At eight years of age, I attended a camp run by school teachers on their summer break. It was not a Christian camp, but back in the 1960’s it was still the thing to do to provide a church service for young campers. So the Catholics were sent off to a nearby Catholic church and everyone else, assumed to be Protestant, went to the camp’s chapel. This was an outdoor area on the hillside of a forest that sloped down to the lake. The trees had been cleared near the shore and sawn in half to form pews. The service was conducted by the camp’s administrator, Abe Schmidt, who was an evangelical Christian.
At the end of one service, Abe invited any boy who would like to have Jesus as a friend to stay behind and he would introduce us to Jesus. This was something new to me. I loved God, but I had never thought of him as a friend!
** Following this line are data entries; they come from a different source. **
DFT results

When ordered Cd$_{0.5}$Zn$_{0.5}$PbBi$_{2}$ (I$\bar{4}$) is calculated with DFT (r2SCAN), the density of states within about 0.2 eV of the Fermi level is 0.177 states/eV per atom.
Computed values

Within GGA-PBEsol, PtCo7Ge7Si (space group Cm) (-3% biaxial strain in the (010) plane) is found to have a calculated energy band gap of 0.00 eV.

Within HSE06, AlN (space group F-43m) is found to have a calculated energy band gap of 4.62 eV. In the lab, AlN (F-43m) shows a band gap of 5.4 eV (zincblende, 0 K).

Within GW (G₀W₀@PBE), wurtzite cadmium(II) sulfide (space group P63mc) is found to have a calculated energy band gap of 2.20 eV. As measured, CdS (P63mc) has a band gap of 2.58 eV (at 1.3 K).

Within GW (G₀W₀@PBE), TlGeI3 (space group R3m) (uniaxially strained by +1.6% along [0001], zero transverse strain) is found to have a calculated energy band gap of 1.59 eV.

PbGe4SiN8 (space group C2/m) was studied in GGA-PBEsol, where its calculated energy band gap equals 0.41 eV.

Within HSE06, ScNbAs2 (space group P-6m2) (at p = 5 GPa) is found to have a calculated energy band gap of 0.00 eV.

Ca3BN3 (space group P4/mmm) was studied in HSE03, where its calculated energy band gap equals 1.13 eV.

PbGeO2 (space group P4/nmm) was studied in HSE06@PBE, where its calculated energy band gap equals 2.00 eV.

DFT results

formula	case	functional	remark	shortest edge length of the pseudo-cubic unit cell [Å]	intermediate pseudo-cubic cell parameter [Å]	largest of the three pseudocubic cell lengths [Å]
polar o-phase of HfO2 (Pca2₁)	lattice-matched to the polar phase's (111) plane under +1% biaxial strain, in its own preferred orientation by energy	DFT (r2SCAN)	not checked against measurements	5.050	5.075	5.272
Mg-doped tetragonal (P42/nmc) HfO2 with Mg on 6.25% of cation sites and compensating vacancies on 3.12% of O sites	film constrained in plane to the (001) net of the polar phase, biaxially strained by 0%, own lowest-energy orientation, alloy modeled by one Hf30Mg2O62 SQS	r2SCAN+rVV10	not checked against measurements; the tetragonal cell is distorted, and is tetragonal only on average	5.024	5.051	5.204
Dy-doped tetragonal (P42/nmc) Hf0.5Zr0.5O2 with Dy on 18.8% of cation sites and compensating vacancies on 4.69% of O sites	stress-free, Hf13Zr13Dy6O61 SQS supercell, one configuration	DFT (LDA)	not checked against measurements; the tetragonal cell is distorted, and is tetragonal only on average; nearer to cubic than to tetragonal	5.077	5.084	5.085
tetragonal P42/nmc Hf0.5Zr0.5O2 with Sn substituting 37.5% of the cations	stress-free, Sn12Hf10Zr10O64 SQS supercell, one configuration	r2SCAN+rVV10	not checked against measurements	5.062	5.063	5.350
t-phase Hf0.5Zr0.5O2 (space group P42/nmc)	film constrained in plane to the (011) net of the polar phase, biaxially strained by -2%, own lowest-energy orientation, alloy modeled by one Hf16Zr16O64 SQS	DFT (r2SCAN)	not checked against measurements; the tetragonal cell is distorted, and is tetragonal only on average	5.130	5.130	5.161
Hf0.5Zr0.5O2 with the monoclinic P21/c structure, Cr acceptors on 18.8% of the cation sublattice, O-site vacancies (4.69%) providing charge compensation	stress-free, Hf13Zr13Cr6O61 SQS supercell, one configuration	DFT (r2SCAN)	not checked against measurements	5.114	5.115	5.280
La-doped tetragonal (P42/nmc) HfO2 with La on 6.25% of cation sites and compensating vacancies on 1.56% of O sites	film constrained in plane to the (111) net of the polar phase, biaxially strained by +1%, own lowest-energy orientation, alloy modeled by one Hf30La2O63 SQS	DFT (r2SCAN)	not checked against measurements; the tetragonal cell is distorted, and is tetragonal only on average	5.133	5.150	5.190
tetragonal (P42/nmc) HfO2 co-doped with 6.25 at.% Sc and 6.25 at.% Ta (cation basis)	stress-free, Hf28Sc2Ta2O64 SQS supercell, one configuration	DFT (LDA)	not checked against measurements	4.999	5.003	5.103
monoclinic (P21/c) HfO2 with Ba on 3.12% of the cation sites and compensating vacancies on 1.56% of the O sites	clamped to the polar phase's (001) plane at +3% biaxial strain, in its own lowest orientation, one quasi-random Hf31BaO63 cell	DFT-PBEsol	not checked against measurements	5.089	5.171	5.406
Ce-doped orthorhombic Pbcn HfO2 with 6.25% of cation sites doped	film constrained in plane to the (001) net of the polar phase, biaxially strained by -3%, own lowest-energy orientation, alloy modeled by one Hf30Ce2O64 SQS	r2SCAN+rVV10	not checked against measurements	4.895	5.094	5.788
tetragonal (P42/nmc) ZrO2 co-doped with 6.25 at.% Sc and 6.25 at.% Nb (cation basis)	stress-free, Zr28Sc2Nb2O64 SQS supercell, one configuration	DFT (LDA)	not checked against measurements	5.019	5.026	5.108
Sr-doped tetragonal (P42/nmc) HfO2 with Sr on 3.12% of cation sites and compensating vacancies on 1.56% of O sites	film constrained in plane to the (111) net of the polar phase, biaxially strained by +2%, own lowest-energy orientation, alloy modeled by one Hf31SrO63 SQS	r2SCAN+rVV10	not checked against measurements; the tetragonal cell is distorted, and is tetragonal only on average	5.085	5.098	5.220
antipolar orthorhombic (Pbca) ZrO2 with La on 12.5% of the cation sites and compensating vacancies on 3.12% of the O sites, with the dopants filling adjacent cation planes in turn, normal to the polar phase's a axis	relaxed lattice, Zr28La4O62 simulation cell	r2SCAN+rVV10	not checked against measurements	5.101	5.160	5.330
Sc-doped tetragonal (P42/nmc) HfO2 with Sc on 12.5% of cation sites and compensating vacancies on 3.12% of O sites	stress-free, Hf28Sc4O62 SQS supercell, one configuration	DFT (LDA)	not checked against measurements; the tetragonal cell is distorted, and is tetragonal only on average	5.012	5.012	5.063
monoclinic (P21/c) Hf0.5Zr0.5O2 with Al on 3.12% of the cation sites and F on 1.56% of the anion sites	stress-free, one quasi-random Zr16Hf15AlO63F cell	r2SCAN+rVV10	not checked against measurements	5.108	5.185	5.293
Ca-doped tetragonal (P42/nmc) Hf0.5Zr0.5O2 with Ca on 3.12% of cation sites and compensating vacancies on 1.56% of O sites	film constrained in plane to the (111) net of the polar phase, biaxially strained by +1%, own lowest-energy orientation, alloy modeled by one Zr16Hf15CaO63 SQS	DFT-PBEsol	not checked against measurements	5.078	5.078	5.191
tetragonal P42/nmc ZrO2 with Ce substituting 37.5% of the cations	stress-free, Zr20Ce12O64 SQS supercell, one configuration	DFT-PBEsol	-	5.197	5.201	5.255
antipolar orthorhombic (Pbca) ZrO2 with Be on 9.38% of the cation sites and compensating vacancies on 4.69% of the O sites	stress-free, one quasi-random Zr29Be3O61 cell	DFT (r2SCAN)	not checked against measurements	5.078	5.101	5.228
Y,Ga-codoped t-Hf0.5Zr0.5O2 (P42/nmc) with 6.25% Y and 6.25% Ga on the cation sublattice and 3.12% of O sites vacant for charge compensation	stress-free, Hf14Zr14Y2Ga2O62 SQS supercell, one configuration	hybrid DFT (HSE06)	not checked against measurements; the tetragonal cell is distorted, and is tetragonal only on average	5.081	5.095	5.161
HfO2 with the monoclinic P21/c structure, Fe acceptors on 18.8% of the cation sublattice, O-site vacancies (4.69%) providing charge compensation	stress-free, Hf26Fe6O61 SQS supercell, one configuration	r2SCAN+rVV10	not checked against measurements	5.092	5.112	5.259
vacancy-compensated Pb-doped HfO2 in the antipolar Pbca structure, 9.38% Pb on cation sites, 4.69% V_O on O sites	stress-free, Hf29Pb3O61 SQS supercell, one configuration	DFT (r2SCAN)	not checked against measurements	5.047	5.141	5.272
antipolar orthorhombic (Pbca) ZrO2 with Al on 3.12% of the cation sites, Ga on 3.12% of the cation sites and compensating vacancies on 1.56% of the O sites	stress-free, one quasi-random Zr30AlGaO63 cell	DFT (r2SCAN)	not checked against measurements	5.035	5.093	5.244
vacancy-compensated antipolar Pbca-ZrO2 (6.25 cation% Al, 6.25 cation% Y, 3.12% of O sites vacant)	stress-free, Zr28Al2Y2O62 SQS supercell, one configuration	DFT-PBEsol	not checked against measurements	5.045	5.074	5.211
tetragonal P42/nmc ZrO2 with Te substituting 6.25% of the cations	stress-free, Zr30Te2O64 SQS supercell, one configuration	r2SCAN+rVV10	not checked against measurements	5.104	5.107	5.229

The idea of Jesus having a personal relationship with me, rather than just with the world as a whole, was an incredible thought!
So I stayed behind. With the water lapping on the rocks, the sun sparkling on the bright blue lake, and shafts of sunbeams poking through the tall forest around me and the three other boys, Abe led us to the Lord and we all said the Sinner’s Prayer together so that Jesus could be our friend. My world and my future were transformed as I suddenly became aware of how very close and personal God was. I was thrilled that he was now “down here” as well as “up there.”
Abe subscribed me to a children’s discipleship program of the Billy Graham Evangelistic Association and for four or five years they sent me a Bible study booklet every month. I completed the assignments and mailed them back for marking. Until I was in university, this ‘parachurch’ material was the only discipleship I ever got.
From age thirteen to nineteen, I had no one to help me with my spiritual growth. My church’s youth program tried to keep us out of trouble and instill good values, but it was quite lacking in anything spiritual. I did not lose my faith but my passion cooled until, at sixteen, I read Satan Is Alive and Well on Planet Earth. Written by an individual and published by a for-profit business, this book made me alive to an entirely new dimension of my relationship with Jesus. Reading it, I felt like I had been hit by a bolt of lightning! Not only did Jesus Christ know who I was, but so did the Devil!!! In Jesus I had a personal friend dedicated to my ultimate good, but in Satan I had a personal enemy dedicated to my utter destruction. Realizing the stakes, I promptly recommitted myself to Christ. Now he was not only my friend, but I made him my Lord (and consequently, my protector). Life became a journey as I sought how to apply this decision in the way I live my life.
At nineteen, I went to university and finally found some like-minded, evangelical Christians. They introduced me to another ‘parachurch’ ministry, Inter-Varsity Christian Fellowship, that organized small Bible study groups and regular meetings. Finally, as an adult, I joined an evangelical church and for the first time had a fully supportive church environment. That same church continues to nurture me today.
Around 1998 or so, Abe Schmidt, whom I hadn’t seen for more than thirty years, visited my church with his wife and I introduced myself, my wife and my children to my hero in the faith. I was deflated when Abe didn’t even remember me, until his wife told me that while Abe had no children of his own, he had devoted his entire life to evangelizing children and youth. She said that about 300 kids at any one time were getting the discipleship material. There grew to be so many that Abe couldn’t pay for their subscriptions, so his church took on this part of his ministry as its own. I found out at his funeral in 2005 that I was one of what Abe called his “mailbox kids.” I’ve also discovered how small the world is, because one of the deacons at Abe’s church was none other than my predecessor at CCCC, Frank Luellau!
So, I learned about God from my local church, was led to the Lord by an individual acting on his own, and was discipled by an agency with materials that were paid for by a local church that had decided to support an individual’s personal ministry efforts! Several authors and Christian publishing businesses also had great influence on my development as a Christian. This is an excellent example of how the members of the body of Christ work together using many structures to get the Lord’s work done.